What to produce: Restate word for word the lines of the records below, starting at the line that contains "27.89 10⁻¹⁶ Ω m² | - |" and ending at the line that contains "15.5 Å³/atom | - |", with both of those lines included and nothing else.

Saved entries
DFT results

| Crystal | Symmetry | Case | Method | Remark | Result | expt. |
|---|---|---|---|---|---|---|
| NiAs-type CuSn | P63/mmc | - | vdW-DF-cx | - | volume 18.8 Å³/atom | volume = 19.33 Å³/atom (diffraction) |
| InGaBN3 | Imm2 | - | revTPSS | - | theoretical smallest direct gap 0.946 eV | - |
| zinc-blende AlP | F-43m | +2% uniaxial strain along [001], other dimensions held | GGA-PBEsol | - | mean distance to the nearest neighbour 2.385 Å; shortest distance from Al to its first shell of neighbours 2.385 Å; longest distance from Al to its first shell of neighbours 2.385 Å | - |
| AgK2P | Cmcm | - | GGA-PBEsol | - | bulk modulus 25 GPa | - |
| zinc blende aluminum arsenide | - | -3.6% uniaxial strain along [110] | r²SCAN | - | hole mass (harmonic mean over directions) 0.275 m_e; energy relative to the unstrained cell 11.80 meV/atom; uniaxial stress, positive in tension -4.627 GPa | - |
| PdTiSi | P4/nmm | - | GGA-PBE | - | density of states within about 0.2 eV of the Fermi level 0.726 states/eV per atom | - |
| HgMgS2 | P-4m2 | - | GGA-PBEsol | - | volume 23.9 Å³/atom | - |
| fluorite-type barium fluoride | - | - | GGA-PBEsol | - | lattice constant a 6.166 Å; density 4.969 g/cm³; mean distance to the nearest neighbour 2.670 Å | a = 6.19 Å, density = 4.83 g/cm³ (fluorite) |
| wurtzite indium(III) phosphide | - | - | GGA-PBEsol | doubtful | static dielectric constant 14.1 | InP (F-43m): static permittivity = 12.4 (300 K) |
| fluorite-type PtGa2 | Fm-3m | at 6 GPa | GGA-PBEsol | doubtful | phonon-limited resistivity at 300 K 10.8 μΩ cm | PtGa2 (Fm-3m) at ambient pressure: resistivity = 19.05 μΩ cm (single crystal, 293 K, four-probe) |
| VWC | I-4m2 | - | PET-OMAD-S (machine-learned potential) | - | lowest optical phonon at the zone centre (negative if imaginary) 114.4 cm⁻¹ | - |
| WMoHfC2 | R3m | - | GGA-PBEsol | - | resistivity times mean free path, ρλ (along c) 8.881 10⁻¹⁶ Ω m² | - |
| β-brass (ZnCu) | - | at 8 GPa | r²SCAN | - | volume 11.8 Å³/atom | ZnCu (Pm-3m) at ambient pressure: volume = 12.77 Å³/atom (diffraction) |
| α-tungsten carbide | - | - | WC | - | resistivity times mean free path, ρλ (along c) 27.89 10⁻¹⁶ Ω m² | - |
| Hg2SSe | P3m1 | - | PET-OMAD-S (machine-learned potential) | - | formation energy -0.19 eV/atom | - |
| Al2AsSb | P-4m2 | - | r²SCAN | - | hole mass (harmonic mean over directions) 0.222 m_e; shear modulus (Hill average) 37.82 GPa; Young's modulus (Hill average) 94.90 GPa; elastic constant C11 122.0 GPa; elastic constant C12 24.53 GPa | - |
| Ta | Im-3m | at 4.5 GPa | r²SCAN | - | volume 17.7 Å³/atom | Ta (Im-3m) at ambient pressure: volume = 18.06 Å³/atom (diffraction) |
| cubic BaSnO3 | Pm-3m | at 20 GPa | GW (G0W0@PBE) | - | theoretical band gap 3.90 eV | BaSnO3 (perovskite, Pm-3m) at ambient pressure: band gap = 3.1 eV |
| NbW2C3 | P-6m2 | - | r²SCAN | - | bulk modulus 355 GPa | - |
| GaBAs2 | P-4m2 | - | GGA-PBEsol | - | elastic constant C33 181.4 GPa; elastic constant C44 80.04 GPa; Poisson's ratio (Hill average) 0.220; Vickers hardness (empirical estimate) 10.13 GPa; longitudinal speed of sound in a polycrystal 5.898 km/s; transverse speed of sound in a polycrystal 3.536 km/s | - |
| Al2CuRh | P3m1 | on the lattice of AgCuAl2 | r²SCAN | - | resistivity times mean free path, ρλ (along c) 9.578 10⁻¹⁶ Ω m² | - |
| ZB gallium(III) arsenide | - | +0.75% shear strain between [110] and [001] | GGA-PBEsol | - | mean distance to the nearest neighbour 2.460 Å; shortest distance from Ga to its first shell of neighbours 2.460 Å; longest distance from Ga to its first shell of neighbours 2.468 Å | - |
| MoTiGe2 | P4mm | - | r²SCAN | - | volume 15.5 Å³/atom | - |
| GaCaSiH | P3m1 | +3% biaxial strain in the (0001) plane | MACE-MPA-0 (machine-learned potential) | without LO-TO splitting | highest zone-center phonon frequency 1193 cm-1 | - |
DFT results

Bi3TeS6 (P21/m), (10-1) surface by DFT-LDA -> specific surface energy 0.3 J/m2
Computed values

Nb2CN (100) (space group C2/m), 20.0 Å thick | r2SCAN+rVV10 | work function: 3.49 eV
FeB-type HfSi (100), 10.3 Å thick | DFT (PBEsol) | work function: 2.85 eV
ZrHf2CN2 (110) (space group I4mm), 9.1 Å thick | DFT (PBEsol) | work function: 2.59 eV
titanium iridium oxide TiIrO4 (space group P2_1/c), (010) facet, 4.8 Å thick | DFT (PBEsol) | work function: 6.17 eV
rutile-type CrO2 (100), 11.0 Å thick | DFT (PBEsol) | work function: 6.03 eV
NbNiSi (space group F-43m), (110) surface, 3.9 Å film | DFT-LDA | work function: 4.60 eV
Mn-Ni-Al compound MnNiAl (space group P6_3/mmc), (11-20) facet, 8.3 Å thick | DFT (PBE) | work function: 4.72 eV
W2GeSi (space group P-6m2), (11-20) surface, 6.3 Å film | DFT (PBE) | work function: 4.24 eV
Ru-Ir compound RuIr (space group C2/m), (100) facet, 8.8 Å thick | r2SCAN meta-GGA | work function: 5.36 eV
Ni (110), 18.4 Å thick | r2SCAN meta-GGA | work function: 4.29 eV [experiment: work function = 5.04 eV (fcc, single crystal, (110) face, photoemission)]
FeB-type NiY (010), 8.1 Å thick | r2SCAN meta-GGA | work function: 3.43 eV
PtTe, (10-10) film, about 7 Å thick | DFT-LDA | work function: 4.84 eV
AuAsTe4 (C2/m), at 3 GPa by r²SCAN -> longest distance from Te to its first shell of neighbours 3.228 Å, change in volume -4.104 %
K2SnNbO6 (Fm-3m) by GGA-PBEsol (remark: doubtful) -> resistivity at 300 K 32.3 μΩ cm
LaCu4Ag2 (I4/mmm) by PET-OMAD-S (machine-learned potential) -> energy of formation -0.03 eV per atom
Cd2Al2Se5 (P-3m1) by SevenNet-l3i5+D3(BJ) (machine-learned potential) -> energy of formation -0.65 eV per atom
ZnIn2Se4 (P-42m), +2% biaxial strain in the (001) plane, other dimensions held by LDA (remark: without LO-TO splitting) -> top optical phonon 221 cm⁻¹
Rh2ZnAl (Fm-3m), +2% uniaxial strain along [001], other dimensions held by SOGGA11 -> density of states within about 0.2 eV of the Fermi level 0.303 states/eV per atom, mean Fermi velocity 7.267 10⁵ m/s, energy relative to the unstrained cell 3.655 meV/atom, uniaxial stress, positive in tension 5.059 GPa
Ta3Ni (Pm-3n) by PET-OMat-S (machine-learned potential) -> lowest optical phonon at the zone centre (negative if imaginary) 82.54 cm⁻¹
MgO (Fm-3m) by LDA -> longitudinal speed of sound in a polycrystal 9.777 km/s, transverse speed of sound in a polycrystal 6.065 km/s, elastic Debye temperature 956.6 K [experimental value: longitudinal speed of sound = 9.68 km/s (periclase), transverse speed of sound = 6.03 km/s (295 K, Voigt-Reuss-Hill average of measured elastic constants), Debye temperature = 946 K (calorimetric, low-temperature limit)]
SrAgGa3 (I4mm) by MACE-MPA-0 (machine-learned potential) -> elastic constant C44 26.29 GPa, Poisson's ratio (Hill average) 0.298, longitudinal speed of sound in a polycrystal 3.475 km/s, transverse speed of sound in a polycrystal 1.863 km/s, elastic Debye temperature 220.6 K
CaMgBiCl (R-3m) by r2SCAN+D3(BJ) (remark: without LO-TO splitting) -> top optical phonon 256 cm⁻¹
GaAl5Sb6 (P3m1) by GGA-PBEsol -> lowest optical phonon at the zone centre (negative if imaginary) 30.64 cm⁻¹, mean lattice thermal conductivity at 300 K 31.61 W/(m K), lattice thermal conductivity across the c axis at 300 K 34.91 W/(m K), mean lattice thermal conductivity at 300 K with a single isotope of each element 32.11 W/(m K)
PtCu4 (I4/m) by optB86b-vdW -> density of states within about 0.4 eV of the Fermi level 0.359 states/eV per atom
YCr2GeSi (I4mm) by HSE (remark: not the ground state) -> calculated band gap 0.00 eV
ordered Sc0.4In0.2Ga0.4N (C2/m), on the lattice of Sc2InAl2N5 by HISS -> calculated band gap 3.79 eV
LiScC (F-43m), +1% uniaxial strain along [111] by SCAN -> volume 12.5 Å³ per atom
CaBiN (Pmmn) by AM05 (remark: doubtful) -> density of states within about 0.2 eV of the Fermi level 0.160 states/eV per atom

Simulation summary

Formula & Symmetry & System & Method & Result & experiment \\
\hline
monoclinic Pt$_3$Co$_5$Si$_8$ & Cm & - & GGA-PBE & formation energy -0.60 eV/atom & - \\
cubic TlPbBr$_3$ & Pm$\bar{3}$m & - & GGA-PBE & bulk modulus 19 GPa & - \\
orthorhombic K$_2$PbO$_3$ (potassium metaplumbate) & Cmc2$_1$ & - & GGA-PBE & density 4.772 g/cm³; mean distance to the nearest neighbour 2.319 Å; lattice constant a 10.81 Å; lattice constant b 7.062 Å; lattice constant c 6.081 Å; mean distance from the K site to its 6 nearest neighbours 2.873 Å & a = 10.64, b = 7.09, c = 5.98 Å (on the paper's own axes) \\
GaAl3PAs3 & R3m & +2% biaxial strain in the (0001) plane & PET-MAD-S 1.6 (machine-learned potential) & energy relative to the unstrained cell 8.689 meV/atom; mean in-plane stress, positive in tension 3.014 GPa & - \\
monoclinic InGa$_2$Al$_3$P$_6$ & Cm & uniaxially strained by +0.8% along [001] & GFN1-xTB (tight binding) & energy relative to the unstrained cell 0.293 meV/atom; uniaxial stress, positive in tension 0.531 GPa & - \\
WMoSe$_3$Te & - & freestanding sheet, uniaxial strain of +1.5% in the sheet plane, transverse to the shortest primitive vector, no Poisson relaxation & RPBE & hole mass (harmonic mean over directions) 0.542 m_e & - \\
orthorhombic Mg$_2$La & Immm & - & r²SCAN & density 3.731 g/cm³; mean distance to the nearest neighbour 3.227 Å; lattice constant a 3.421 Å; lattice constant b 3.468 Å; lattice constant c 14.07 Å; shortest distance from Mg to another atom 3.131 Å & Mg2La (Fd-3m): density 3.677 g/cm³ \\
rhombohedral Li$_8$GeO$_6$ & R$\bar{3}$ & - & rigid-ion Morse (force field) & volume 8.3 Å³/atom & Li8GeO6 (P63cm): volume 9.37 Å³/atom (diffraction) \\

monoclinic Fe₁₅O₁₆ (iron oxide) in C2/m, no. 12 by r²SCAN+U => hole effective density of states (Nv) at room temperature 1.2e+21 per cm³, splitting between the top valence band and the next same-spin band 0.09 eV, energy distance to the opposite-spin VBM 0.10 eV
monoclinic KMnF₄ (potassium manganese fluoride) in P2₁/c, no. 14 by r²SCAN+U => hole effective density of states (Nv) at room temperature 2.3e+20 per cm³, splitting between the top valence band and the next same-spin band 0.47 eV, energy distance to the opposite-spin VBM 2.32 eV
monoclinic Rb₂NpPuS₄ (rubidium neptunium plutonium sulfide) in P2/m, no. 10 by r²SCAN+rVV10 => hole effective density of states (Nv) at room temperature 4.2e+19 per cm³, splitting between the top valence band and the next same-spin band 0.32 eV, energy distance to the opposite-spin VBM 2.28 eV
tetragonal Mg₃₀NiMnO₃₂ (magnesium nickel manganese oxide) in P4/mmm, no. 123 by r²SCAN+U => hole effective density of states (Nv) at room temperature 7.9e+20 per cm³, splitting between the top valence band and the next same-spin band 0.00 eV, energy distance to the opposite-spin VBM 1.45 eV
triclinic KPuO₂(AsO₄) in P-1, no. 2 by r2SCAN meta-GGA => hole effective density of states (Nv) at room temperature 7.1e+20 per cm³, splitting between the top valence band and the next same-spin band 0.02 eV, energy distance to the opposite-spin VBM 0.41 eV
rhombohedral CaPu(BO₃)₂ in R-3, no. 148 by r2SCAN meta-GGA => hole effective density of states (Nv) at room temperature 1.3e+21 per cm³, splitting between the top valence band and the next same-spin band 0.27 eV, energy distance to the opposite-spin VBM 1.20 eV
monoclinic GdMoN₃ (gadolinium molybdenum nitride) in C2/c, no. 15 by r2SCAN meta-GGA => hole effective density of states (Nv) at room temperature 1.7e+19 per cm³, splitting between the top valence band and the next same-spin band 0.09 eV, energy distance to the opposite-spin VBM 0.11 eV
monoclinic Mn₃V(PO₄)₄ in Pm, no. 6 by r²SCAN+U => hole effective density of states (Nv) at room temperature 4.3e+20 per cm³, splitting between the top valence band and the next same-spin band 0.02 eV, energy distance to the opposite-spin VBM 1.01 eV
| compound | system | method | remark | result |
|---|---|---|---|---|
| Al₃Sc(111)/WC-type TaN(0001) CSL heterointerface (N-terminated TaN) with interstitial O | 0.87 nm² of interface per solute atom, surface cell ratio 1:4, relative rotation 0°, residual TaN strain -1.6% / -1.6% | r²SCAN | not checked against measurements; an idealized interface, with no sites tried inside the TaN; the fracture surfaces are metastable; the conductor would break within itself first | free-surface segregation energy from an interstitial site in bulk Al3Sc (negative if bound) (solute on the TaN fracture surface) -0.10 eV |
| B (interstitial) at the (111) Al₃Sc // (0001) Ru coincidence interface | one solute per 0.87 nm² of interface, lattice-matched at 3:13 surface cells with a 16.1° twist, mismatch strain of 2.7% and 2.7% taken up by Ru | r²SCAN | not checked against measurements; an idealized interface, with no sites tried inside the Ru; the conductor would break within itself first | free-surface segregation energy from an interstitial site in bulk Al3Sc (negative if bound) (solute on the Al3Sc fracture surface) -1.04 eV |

Expected answer:
| α-tungsten carbide | - | - | WC | - | resistivity times mean free path, ρλ (along c) 27.89 10⁻¹⁶ Ω m² | - |
| Hg2SSe | P3m1 | - | PET-OMAD-S (machine-learned potential) | - | formation energy -0.19 eV/atom | - |
| Al2AsSb | P-4m2 | - | r²SCAN | - | hole mass (harmonic mean over directions) 0.222 m_e; shear modulus (Hill average) 37.82 GPa; Young's modulus (Hill average) 94.90 GPa; elastic constant C11 122.0 GPa; elastic constant C12 24.53 GPa | - |
| Ta | Im-3m | at 4.5 GPa | r²SCAN | - | volume 17.7 Å³/atom | Ta (Im-3m) at ambient pressure: volume = 18.06 Å³/atom (diffraction) |
| cubic BaSnO3 | Pm-3m | at 20 GPa | GW (G0W0@PBE) | - | theoretical band gap 3.90 eV | BaSnO3 (perovskite, Pm-3m) at ambient pressure: band gap = 3.1 eV |
| NbW2C3 | P-6m2 | - | r²SCAN | - | bulk modulus 355 GPa | - |
| GaBAs2 | P-4m2 | - | GGA-PBEsol | - | elastic constant C33 181.4 GPa; elastic constant C44 80.04 GPa; Poisson's ratio (Hill average) 0.220; Vickers hardness (empirical estimate) 10.13 GPa; longitudinal speed of sound in a polycrystal 5.898 km/s; transverse speed of sound in a polycrystal 3.536 km/s | - |
| Al2CuRh | P3m1 | on the lattice of AgCuAl2 | r²SCAN | - | resistivity times mean free path, ρλ (along c) 9.578 10⁻¹⁶ Ω m² | - |
| ZB gallium(III) arsenide | - | +0.75% shear strain between [110] and [001] | GGA-PBEsol | - | mean distance to the nearest neighbour 2.460 Å; shortest distance from Ga to its first shell of neighbours 2.460 Å; longest distance from Ga to its first shell of neighbours 2.468 Å | - |
| MoTiGe2 | P4mm | - | r²SCAN | - | volume 15.5 Å³/atom | - |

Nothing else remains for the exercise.